Provided passage:
++++++++++

Say one has a list of pairs
list = {{0,1},{1,2},{1,4},{5,6},{3,2},{3,5},{0,9}}
and one wants to sum the second element of the pairs for which the first element is equal, i.e, obtain:
{{0,10},{1,6},{3,7},{5,6}}
Then, there are many posts that provide wonderful answers, such as:
-https://mathematica.stackexchange.com/questions/4332/combining-values-in-one-column-or-part-when-values-in-another-column-or-part
-https://mathematica.stackexchange.com/questions/146882/list-of-tuples-group-by-first-element-of-tuple-sum-up-the-second-element-per-g
My question differs only slightly, namely, I have a list of pairs, ordered by first element
list = {{0.2,1},{0.2,9},{1.1,2},{1.2,4},{3.2,2},{3.5,5},{5.6,6}}
and I want to create n
bins based on the first element, the value of a bin being the total mass (second elements) of the items in the bin. For example, if I would want to create n = 2
bins in the interval [0, 6), I would get bins with ranges [0, 3) and [3, 6), and their total masses are, respectively, 16 and 13. Identifying a bin with its left limit, the desired output would thus be
{{0,16},{3,13}}
Based on the code of the first described problem, I wrote the following procedure (which for now uses the range as given in the code, but should work with any range whose right limit is strictly larger than the biggest first element of the list):
tempList = Transpose@list;
range = {Min[tempList] - 1, Max[tempList] + 1};
rounding = (tempList[[1]][[-1]] - tempList[[1]][[1]])/n;
convolution[[1]] =
tempList[[1]][[1]] + (Round[#, rounding] & /@ (tempList[[1]] -
tempList[[1]][[1]]));
output =
Transpose[
Map[{#[[1, 1]], Total[#[[;; , 2]]]} &,
GatherBy[Transpose[tempList], First[#] &]]];
Note: The last line stems from the links above.

++++++++++

Problem to solve:
In the forum post about binning a list of pairs, what total masses do the bins with ranges [0, 3) and [3, 6) have, respectively?

Information given:
++++++++++

appearance of H⁺ from gaseous SiHI under electron impact (co-products: SiI + 2 e⁻)
functional: ωB97M-V//ωB97X-D3(BJ)
remark: not checked against measurements
thermochemical threshold energy at 0 K: 16.54 eV

dissociative ionization of gaseous VS by electron impact to form V⁺ + S + 2 e⁻
functional: ωB97M-V//ωB97X-D3(BJ)
remark: not checked against measurements; unsure, as CCSD(T) disagrees
thermochemical threshold energy at 0 K: 10.73 eV

electron-induced breakup of a free Al(NH2) molecule into atomic aluminum, the NH2⁺ cation and 2 outgoing electrons
functional: PBE0-D3(BJ)//ωB97X-D3(BJ)
remark: not checked against measurements
thermochemical threshold energy at 0 K: 15.30 eV

the gas-phase dissociative ionization e⁻ + AlMe2(OSiMe3) → AlMe2⁺ + OSiMe3 + 2 e⁻
functional: r²SCAN-D4//ωB97X-D3(BJ)
remark: not checked against measurements
thermochemical threshold energy at 0 K: 11.86 eV

appearance of Cl⁺ from gaseous TaCl3 under electron impact (co-products: TaCl2 + 2 e⁻)
functional: r²SCAN-D4//ωB97X-D3(BJ)
remark: not checked against measurements; a ground state's spin is unsure
thermochemical threshold energy at 0 K: 17.94 eV

gas-phase DEA channel AlCl3(NH3) + e⁻ → AlCl2(NH3)⁻ (as loosely bound fragments) + Cl
functional: CCSD(T)//ωB97X-D3(BJ)
remark: not checked against measurements
thermochemical threshold energy at 0 K: 3.96 eV

gas-phase dissociative ionization e⁻ + EtOH → C2H5⁺ + OH + 2 e⁻, parent molecule: ethanol
functional: CCSD(T)//ωB97X-D3(BJ)
thermochemical threshold energy at 0 K: 12.05 eV

electron-attachment-induced cleavage of vapor-phase GeBr2 into neutral GeBr and the atomic bromine anion
functional: r²SCAN-D4//ωB97X-D3(BJ)
remark: not checked against measurements
thermochemical threshold energy at 0 K: 0.19 eV

the gas-phase ion-pair formation e⁻ + ZnMe(CH2Ph) → ZnMe⁻ + CH2Ph⁺ + e⁻
functional: r²SCAN-D4//ωB97X-D3(BJ)
remark: not checked against measurements
thermochemical threshold energy at 0 K: 9.01 eV

appearance of Br⁺ from gaseous SnClBr under electron impact (co-products: SnCl + 2 e⁻)
functional: ωB97M-V//ωB97X-D3(BJ)
remark: not checked against measurements
thermochemical threshold energy at 0 K: 14.98 eV

electron-attachment-induced cleavage of vapor-phase SeCl2 into neutral SeCl and the atomic chlorine anion
functional: CCSD(T)//ωB97X-D3(BJ)
remark: not checked against measurements
thermochemical threshold energy at 0 K: -1.09 eV

gas-phase ion-pair formation e⁻ + ZnCl(NEt2) → Zn(NEt2)⁺ + Cl⁻ + e⁻
functional: B2GP-PLYP-D3(BJ)//ωB97X-D3(BJ)
remark: not checked against measurements
thermochemical threshold energy at 0 K: 8.19 eV

GaCl(PH3)⁺ formation from gas-phase GaCl2(PH3) (e⁻ + GaCl2(PH3) → GaCl(PH3)⁺ + Cl + 2e⁻)
functional: r²SCAN-D4//ωB97X-D3(BJ)
remark: not checked against measurements
thermochemical threshold energy at 0 K: 10.70 eV

the gas-phase dissociative electron attachment e⁻ + Bi(vinyl) → Bi + C2H3⁻
functional: PBE0-D3(BJ)//ωB97X-D3(BJ)
remark: not checked against measurements
thermochemical threshold energy at 0 K: 1.65 eV

the gas-phase ion-pair formation e⁻ + GaMe3(NHMe2) → GaMe2(NHMe2)⁺ + CH3⁻ + e⁻
functional: r²SCAN-D4//ωB97X-D3(BJ)
remark: not checked against measurements
thermochemical threshold energy at 0 K: 8.04 eV

electron-attachment-induced cleavage of vapor-phase COF2 into neutral FCO and the atomic fluorine anion
functional: B2GP-PLYP-D3(BJ)//ωB97X-D3(BJ)
remark: not checked against measurements
thermochemical threshold energy at 0 K: 1.75 eV

appearance of I⁺ from gaseous BClI2 under electron impact (co-products: BClI + 2 e⁻)
functional: B2GP-PLYP-D3(BJ)//ωB97X-D3(BJ)
remark: not checked against measurements
thermochemical threshold energy at 0 K: 13.62 eV

the gas-phase dissociative ionization e⁻ + TaO(OH) → Ta(OH)⁺ + O + 2 e⁻
functional: CCSD(T)//ωB97X-D3(BJ)
remark: not checked against measurements; a large triples correction; a ground state's spin is unsure
thermochemical threshold energy at 0 K: 15.13 eV

gas-phase dissociative ionization e⁻ + ZrF(NMe2) → Zr(NMe2) + F⁺ + 2 e⁻
functional: PBE0-D3(BJ)//ωB97X-D3(BJ)
remark: not checked against measurements; a ground state's spin is unsure
thermochemical threshold energy at 0 K: 24.19 eV

gas-phase ion-pair formation e⁻ + Zr(vinyl)4 → Zr(vinyl)3⁺ (rearranged) + C2H3⁻ + e⁻
functional: PBE0-D3(BJ)//ωB97X-D3(BJ)
remark: not checked against measurements
thermochemical threshold energy at 0 K: 8.00 eV

the gas-phase dissociative electron attachment e⁻ + AlH(SiMe3) → Al(SiMe3)⁻ + H
functional: CCSD(T)//ωB97X-D3(BJ)
remark: not checked against measurements
thermochemical threshold energy at 0 K: 1.66 eV

appearance of Cl⁺ from gaseous MoCl(CO)4 under electron impact (co-products: Mo(CO)4 + 2 e⁻)
functional: r²SCAN-D4//ωB97X-D3(BJ)
remark: not checked against measurements
thermochemical threshold energy at 0 K: 16.12 eV

the gas-phase ion-pair formation e⁻ + SiH3(NC4H8) → SiH3⁻ + NC4H8⁺ (rearranged) + e⁻, ligand: pyrrolidino
functional: PBE0-D3(BJ)//ωB97X-D3(BJ)
remark: not checked against measurements
thermochemical threshold energy at 0 K: 7.54 eV

gas-phase electron-impact dissociative ionization CS + e⁻ → S⁺ + C + 2e⁻
functional: ωB97M-V//ωB97X-D3(BJ)
remark: not checked against measurements
thermochemical threshold energy at 0 K: 17.73 eV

++++++++++

Final answer:
16 and 13.